Top appeals court reverses blasphemy decision against Turkish pianist Say
Mesut Hasan Benli – ANKARATurkey’s Supreme Court of Appeals has reversed a 10-month jail sentence handed down to world renowned Turkish pianist and composer Fazıl Say on ground of blasphemy, stating his Twitter posts should be regarded within the concept of freedom of expression.
The 8th Criminal Chamber of the Supreme Court of Appeals ruled by a majority vote that Say’s Twitter posts, which had led to his sentence on grounds of “insulting religious beliefs held by a section of society,” should be regarded as freedom of thought and expression and thus should not be punished. While four members of the criminal chamber voted for Say’s acquittal, one member voted to uphold the sentence. The reasoned decision of the Supreme Court of Appeals will be announced in the forthcoming days and then sent to the court of first instance, which had previously looked into the case and decided in favor of the sentence. If the court of first instance accepts the Supreme Court’s reversal decision, Say will be acquitted of the charges. If the court of first instance does not accept the Supreme Court’s decision, the judicial process for Say will continue.

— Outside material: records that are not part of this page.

DFT results

Task: estimate the DFT (PBEsol) result for PrPtGa3 in I-4m2.
Answer: atomic volume 18.4 Å3/atom

Q: What does DFT (PBEsol) give for chalcopyrite silver gallium selenide?
A: The atomic volume is 24.3 Å3/atom.
Experiment gives it a volume of 24.42 Å³/atom (diffraction).

Task: estimate the AM05 result for ZrTi4N5 in Immm (at 6 gigapascals).
Answer: atomic volume 9.7 Å3/atom

Task: estimate the DFT (PBE) result for Mg2Cd2TeSe3 in R3m.
Answer: atomic volume 30.7 Å3/atom

Q: What does PBE+D3(BJ) give for NbSnS2Se2 in P2/m?
A: The atomic volume is 22.5 Å3/atom.

Q: What does DFT (PBE) give for Mg7ZnO8 in P2/m (at 1.5 GPa)?
A: The atomic volume is 9.6 Å3/atom.

Task: estimate the DFT (PBEsol) result for cubic perovskite potassium lead tribromide.
Answer: atomic volume 40.2 Å3/atom

Task: estimate the RPBE result for MgZnO2 in P3m1 (-1% axial strain in the [1-100] direction).
Answer: atomic volume 12.6 Å3/atom

Task: estimate the optB88-vdW result for C15 ZrV2 in Fd-3m.
Answer: atomic volume 16.6 Å3/atom
In experiments on it, the volume is 17.15 Å³/atom (diffraction).

Task: estimate the Stillinger-Weber (force field) result for Cd4SSe2Te in Pm (-1% biaxial strain in the (001) plane).
Answer: atomic volume 28.0 Å3/atom

Q: What does DFT (PBEsol) give for delafossite LuAgO2 in R-3m (+1% axial strain in the [11-20] direction)?
A: The atomic volume is 15.5 Å3/atom.

Task: estimate the DFT (PBEsol) result for Li2AuGe in F-43m (-0.8% axial strain in the [001] direction).
Answer: atomic volume 14.5 Å3/atom
Experiment gives unstrained Li2AuGe (F-43m) a volume of 14.68 Å³/atom (diffraction).

Task: estimate the PET-OMat-S (machine-learned potential) result for Ga3AlO6 in Cm.
Answer: atomic volume 10.7 Å3/atom

Task: estimate the DFT (PBE) result for sodium thioarsenate in P-42_1c ((100) plane strained biaxially by -1.2%).
Answer: atomic volume 22.3 Å3/atom

Q: What does DFT (PBE) give for LuNbO4 in Cmmm (at 1.5 GPa)?
A: The atomic volume is 13.0 Å3/atom.

Task: estimate the PET-MAD-S 1.6 (machine-learned potential) result for TaNb3P4 in Pmm2.
Answer: atomic volume 16.4 Å3/atom

Q: What does EAM (force field) give for Fe2Co3Ni3 in Fmmm?
A: The atomic volume is 11.2 Å3/atom.

Task: estimate the DFT-LDA result for Ta3VSe10 in Pm.
Answer: atomic volume 26.2 Å3/atom

Task: estimate the DFT (PBEsol) result for BST50 in Fm-3m ((111) plane strained biaxially by -3%).
Answer: atomic volume 11.8 Å3/atom

Q: What does r2SCAN meta-GGA give for TiOHCl in Pmm2 ((001) plane strained biaxially by +1.6%) (remark: doubtful)?
A: The atomic volume is 13.4 Å3/atom.

Q: What does PET-OMat-S (machine-learned potential) give for SnCdGe2Sb4 in Cm?
A: The atomic volume is 32.6 Å3/atom.

Task: estimate the WC result for tungsten triselenide in Pm-3m.
Answer: atomic volume 29.4 Å3/atom

Task: estimate the MACE-MPA-0 (machine-learned potential) result for NbWAl10 in P312.
Answer: atomic volume 15.4 Å3/atom

Task: estimate the EAM (force field) result for Fe2PtNi9 in Cmmm.
Answer: atomic volume 11.1 Å3/atom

Say had received a suspended 10-month prison sentence in April 2013, on charges of “insulting religious beliefs held by a section of society,” for retweeting several lines attributed to 11th-century Persian poet Omar Khayyam.
Say’s lawyers had demanded his suspended sentence be canceled. His demand had been accepted by the court, and the court had paved the way for Say to be retried.
During the retrial in September 2013, an Istanbul court had sentenced Say to 10 months in prison but since Say had no criminal record, the court suspended the sentence and ordered that Say be monitored.
The pianist appealed the verdict to the Supreme Court of Appeals, which demanded in November 2014 that the controversial judgment against Say be reversed and he be acquitted.
Among the lines attributed to Khayyam which Say retweeted was: “You say its rivers will flow in wine. Is the Garden of Eden a drinking house?”